Premise: The Hadoop community is ten years old this year, and it’s starting to indicate signs of adolescence. As big data problems evolve, Hadoop is trying to keep up, but it can only be stretched so far.
Big data tools and platforms are widely available, but the path from procurement to business value remains complex and labor intensive. Partly, that’s because the business problems being addressed by these tools are complex, but mostly it’s because the big data community — which includes users and vendors — is too tool focused, and not enough application focused. We’ve seen this over and over in the tech industry: The tools and platforms that work for one class of applications go through a process of “adaptive stretch“, beyond which they become unproductive for new applications. After the point where the process of adaptive stretch no longer works, a new set of tools and platforms emerges for a new class of applications.
Is a changing of the guard is taking place in big data and analytics? The answer is “yes.” For the past decade, infrastructure technologies, in the form of data lakes of clustered servers, commodity storage, and Hadoop and its zoo of engines, garnered most attention. But as data lakes, Spark, and cloud deployment patterns become clearer, big data decision makers are starting to focus on new questions, including:
- How can we avoid avoid creating big data legacy technologies? The Hadoop toolkit is trendsetting new technologies, but also reshaping businesses — where it’s deeply embedded. The business value being generated in some accounts is impressive, but so is the sunk cost where it’s being applied to do things it wasn’t engineered to do.
- Why hasn’t Hadoop broken out of the big companies? Hadoop was supposed to bring big data analytics to the masses, but it still requires a variety of different and highly specialized types of scarce administrative skills.
- What are the “safe” paths forward?
Can We Avoid Creating A New “Big Data” Legacy?
As a community of users gains experience with a platform technology, they start to “stretch” it to solve problems that the platform wasn’t originally designed to serve. At some point, the platform encounters diminishing returns — it costs more to stretch than it yields in benefits. At that point, the community has a strong incentive to migrate to a platform technology specifically designed for a new, much larger class of problems. (See Figure 1).
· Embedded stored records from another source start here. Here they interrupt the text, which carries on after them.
Simulation summary

Sr2PtH4 in I4/mmm, neutral platinum interstitial (Pt_{i}), 35-atom cell, from the pure elements / r2SCAN+D3(BJ) / defect formation enthalpy ΔH_f -0.1 eV
SrAg2InGa in Imm2, neutral vacancy on the strontium sublattice (VSr), 25-atom cell, from the pure elements / WC (remark: doubtful: it includes the strain energy of another functional's geometry) / defect formation enthalpy ΔH_f 3.6 eV
LiBa5Nb4O15 in R-3m, neutral O vacancy (site 3 of 3), 25-atom cell, from the pure elements / GGA-PBEsol / defect formation enthalpy ΔH_f 6.2 eV
Ta6WC7 in C2/m, neutral W-on-Ta antisite (site 1 of 3), 56-atom cell, from the pure elements / GGA-PBEsol (remark: doubtful) / defect formation enthalpy ΔH_f 1.7 eV
B4P3As in P3m1, neutral B vacancy (site 3 of 4), 32-atom cell, from the pure elements / mBEEF / defect formation enthalpy ΔH_f 2.6 eV
W3MoGe2Si6 in C2/m, neutral Ge vacancy, 36-atom cell, from the pure elements / HSE (remark: doubtful: it includes the strain energy of another functional's geometry) / defect formation enthalpy ΔH_f 2.4 eV
YZr3Al8 in R3m, neutral Zr vacancy (next to 12 Al, 3 Y and 1 Zr), 36-atom cell, from the pure elements / r²SCAN / defect formation enthalpy ΔH_f 1.9 eV
MgLaSn6 in P4/mmm, neutral magnesium antisite on the lanthanum site (MgLa), 32-atom cell, from the pure elements / vdW-DF2 (remark: doubtful: it includes the strain energy of another functional's geometry) / defect formation enthalpy ΔH_f 1.9 eV
ScPd9Ag2 in P4/mmm, neutral silver antisite on the palladium site (AgPd) (site 1 of 4), 24-atom cell, from the pure elements / GGA-PBEsol / defect formation enthalpy ΔH_f 0.5 eV
GaAl5As4Sb2 in P2, neutral gallium interstitial (Ga_{i}), 24-atom cell, from the pure elements / r2SCAN+D4 / defect formation enthalpy ΔH_f 2.7 eV
Li2SnS3 in C2/c, neutral tin antisite on the sulfur site (SnS) (site 2 of 3), 24-atom cell, from the pure elements / r2SCAN+rVV10 (remark: doubtful: it includes the strain energy of another functional's geometry) / defect formation enthalpy ΔH_f 2.6 eV
MgSc3Pd12 in P4/mmm, neutral vacancy on the palladium sublattice (VPd) (site 4 of 5), 32-atom cell, from the pure elements / SOGGA (remark: doubtful: it includes the strain energy of another functional's geometry) / defect formation enthalpy ΔH_f 2.0 eV
ordered Ge2.5Si4.5C in Pm, neutral vacancy on the carbon sublattice (VC) (next to 4 Si), 32-atom cell, from the pure elements / r²SCAN (remark: doubtful) / defect formation enthalpy ΔH_f 1.2 eV
SrCrF5 in C2/c, neutral F vacancy (site 1 of 3), 28-atom cell, from the pure elements / GGA-PBEsol / defect formation enthalpy ΔH_f 5.0 eV
SrAg4 in I4/mmm, neutral vacancy on the silver sublattice (VAg) (8-fold site), 25-atom cell, Ag-rich / r²SCAN / defect formation enthalpy ΔH_f 0.4 eV
Ga5Al2P5As2 in Cm, neutral vacancy on the phosphorus sublattice (VP) (site 4 of 5), 28-atom cell, from the pure elements / GGA-PBEsol / defect formation enthalpy ΔH_f 3.6 eV
ordered Sn0.125Ge0.75Si0.125 in Cm, neutral vacancy on the silicon sublattice (VSi) (next to 4 Ge), 48-atom cell, from the pure elements / MACE-MPA-0 (machine-learned potential) (remark: doubtful: a label or description may not fit the structure that was computed) / defect formation enthalpy ΔH_f 1.7 eV
RuNiCu4Al6 in P4mm, neutral ruthenium antisite on the copper site (RuCu) (site 2 of 4), 48-atom cell, from the pure elements / r²SCAN / defect formation enthalpy ΔH_f -1.9 eV
AuCu2InS4 in I-42m, neutral Au vacancy, 32-atom cell, from the pure elements / r²SCAN / defect formation enthalpy ΔH_f 0.9 eV
ZnIn5Te8 in C2, neutral vacancy on the indium sublattice (VIn) (site 1 of 4), 28-atom cell, from the pure elements / GGA-PBEsol / defect formation enthalpy ΔH_f 0.5 eV
ordered InAs0.25Sb0.75 in Pm, neutral vacancy on the antimony sublattice (VSb) (site 3 of 3), 32-atom cell, from the pure elements / HSE (remark: doubtful: it includes the strain energy of another functional's geometry) / defect formation enthalpy ΔH_f 2.5 eV
B1 NpS, neutral vacancy on the neptunium sublattice (VNp), 32-atom cell, S-rich / GGA-PBEsol / defect formation enthalpy ΔH_f -1.2 eV
TiMo2Al8 in Cm, neutral Mo vacancy (next to 11 Al and 1 Ti), 33-atom cell, from the pure elements / LDA (remark: doubtful: it includes the strain energy of another functional's geometry) / defect formation enthalpy ΔH_f 1.9 eV
NbW3Se5Te3 in Cm, neutral vacancy on the selenium sublattice (VSe) (site 1 of 5), 24-atom cell, from the pure elements / HSE (remark: doubtful: it includes the strain energy of another functional's geometry) / defect formation enthalpy ΔH_f 3.4 eV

The Hadoop ecosystem clearly is in the grip of an adaptive stretch. One of the original attractions of Hadoop — it’s mix-and-match flexibility of tools — is now exacerbating the adaptive stretch challenge. The organization and governance of the Hadoop ecosystem is also a major contributor to Hadoop’s growing interoperability challenges. Why? Because a large number of vendors, integrators, and customers are free to pursue their own Hadoop visions based on their own efforts to stretch it. As a result, integration costs among Hadoop-related components are rapidly accelerating. Cloudera told Wikibon that they budget 50% of their the engineering effort for each new component in their distribution to integration. Only the remaining 50% goes to adding functionality. This mix and match complexity explains why customers often need 5 different admins with specialized skills to operate a 10 server pilot.
One way to visualize administrative complexity is to look at a matrix of admin tasks by layers in the stack from applications down to datacenter infrastructure (See Figure 2). Precise performance monitoring of all the application components can involve dozens of different consoles. Multiply that by the other admin tasks and the other layers in the stack and it becomes clear how hard it is to retrofit a simple admin model around an infrastructure platform as complex as Hadoop.
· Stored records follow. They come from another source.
{"formula": "surface decomposition of MoOCl₂* to MoOCl* + Cl* on the Si termination of Mo₅Si₃(110)", "xc": "optB88-vdW//rev-vdW-DF2", "remark": "the same calculation in rev-vdW-DF2 missed its lab check; the barrier may be too low, as DFT didn't follow the whole path; the saddle is mainly another motion than the bond's breaking", "activation barrier from the adsorbed reactant [eV]": 0.78}
{"formula": "a shorted capacitor of tetragonal (P4mm) KNbO3 (001) between RuO2-ended SrRuO3(001) electrodes", "case": "17 cation planes thick, ending in KO, cubic perovskite SrRuO3 strained to fit the film, abrupt single-domain model", "xc": "LDA on r2SCAN+rVV10 geometries", "remark": "the same calculation in r2SCAN+rVV10 missed its lab check; sensitive to spin; a band edge may be pinned at the Fermi level; includes any change in the interface's bonding", "change in the electron barrier on polarization switching (pointing away from the electrode minus toward it) [eV]": 0.81}
{"formula": "clean Cu(111)", "case": "reaction [C5H7O2]* + Hf(OiPr)4 → OiPr* + [C5H7O2]Hf(OiPr)3* (Hf(OiPr)4 = tetraisopropoxohafnium) at a full inhibitor layer of acetylacetone (enol) (bound by Hacac → C5H7O2* + ½ H2; 2.7 per nm²), supercell area of 1.48 nm²", "xc": "rev-vdW-DF2//r2SCAN+rVV10", "remark": "not checked against measurements; a product has no bond to the surface, and might desorb", "reaction energy (from the separated reactants to the adsorbed products) [eV]": -0.91}
{"formula": "a-InGaZnO (In:Ga:Zn = 4:1:1)", "case": "O atom (bonded to 1 In, 1 Ga and 2 Zn; 3.49 Å from the defect) at interstitial H (charge -1; as H on metal; nearest metals Zn at 1.7 Å, In at 2.3 Å, In at 2.4 Å, In at 2.5 Å and In at 3.0 Å)", "xc": "LAK on r2SCAN geometries", "remark": "such values missed their lab check; a learned potential made the glass; usually not the lowest form at this charge; includes a lasting rearrangement of the glass", "quadrupole coupling C_Q of ¹⁷O [MHz]": 1.50}
{"formula": "Cu adatom on the mixed Al–Cu termination of C2/m CuAl(100)", "case": "ideal cleavage, energetically preferred termination, indexed in the cell with β = 125°", "xc": "r2SCAN + transition-state theory with r2SCAN vibrations", "remark": "this method missed its lab check on pure metals' adatoms; a lower path may exist; a lower form of the defect may exist; this ideal face wouldn't be stable in equilibrium", "log10 of the defect's own diffusion coefficient in cm²/s at 300 °C (across [0-10])": -11.1, "log10 of the surface mass-transport diffusivity δD in cm³/s at 100 °C (across [0-10], stoichiometric crystal)": -35.7, "log10 of the surface mass-transport diffusivity δD in cm³/s at 300 °C (across [0-10], stoichiometric crystal)": -26.0, "log10 of the surface mass-transport diffusivity δD in cm³/s at 400 °C (across [0-10], stoichiometric crystal)": -23.3}
{"formula": "H₂ on Al/Sc-terminated Al₃Sc(111) with 13.8 preadsorbed N atoms/nm²", "case": "A = 1.16 nm²", "xc": "r2SCAN+rVV10//rev-vdW-DF2", "remark": "the same calculation in rev-vdW-DF2 missed its lab check on clean surfaces; the surface itself rearranges; the layer rearranges into a lower form than its reference; the layer is metastable; it binds differently on the clean surface", "change in adsorption energy from the clean surface (positive if weaker) [eV]": 0.22}
{"formula": "NH₂/NH-terminated amorphous Si₃N₄ (4.3 NH₂/nm², 4.3 NH/nm²)", "case": "reaction HfI4 → HfI3* + I*, 10 Pa gas pressure, 1.16 nm² cell", "xc": "transition-state theory on r2SCAN+rVV10", "remark": "this method missed its lab check on sticking probabilities; includes a surface proton's move; its edge-sharing tetrahedra may be unusually reactive; one patch of a glass that a learned potential made; the saddle may be that of another motion; the slab has a lower form; with estimated vibrations", "log10 of the prefactor of the reaction from the adsorbed state in s⁻¹ (250 °C)": 11.8, "log10 of the rate constant of the reaction from the adsorbed state in s⁻¹ (250 °C)": -5.3}
{"formula": "the gas-phase dissociative electron attachment e⁻ + MnH(CO)2 → Mn(CO)2⁻ + H", "xc": "B2GP-PLYP-D3(BJ)//ωB97X-D3(BJ)", "remark": "not checked against measurements; a ground state's spin is unsure; spin-contaminated", "thermochemical threshold energy at 0 K [eV]": 1.76}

Similar complexity faces Hadoop developers leveraging those same specialized engines and utilities. Each tool or engine has a different developer API. (See the left picture in Figure 3).
Using Hadoop: Only the Biggest Companies Need Apply
While each class of applications leverages the prior one as part of its underlying platform, customers must master a new set of skills to build and operate the emerging class of more sophisticated applications. But if the emerging set of more sophisticated applications requires equally more sophisticated skills, the applications will appeal to a progressively smaller segment of companies. We are seeing evidence of this skills challenge unfold with Hadoop’s adaptive stretch. Spiderbook, a big data CRM company, used a specialized web crawl to analyze the adoption of big data infrastructure platforms. The analysis shows that only 492 U.S. companies have scaled a Hadoop production system to more than 100 nodes, in addition to other, similar, measures of large-scale production. More remarkably, 486 of the top 713 customers are tech companies, including ad-tech. In other words, most production Hadoop deployments are in the technically sophisticated tech industry.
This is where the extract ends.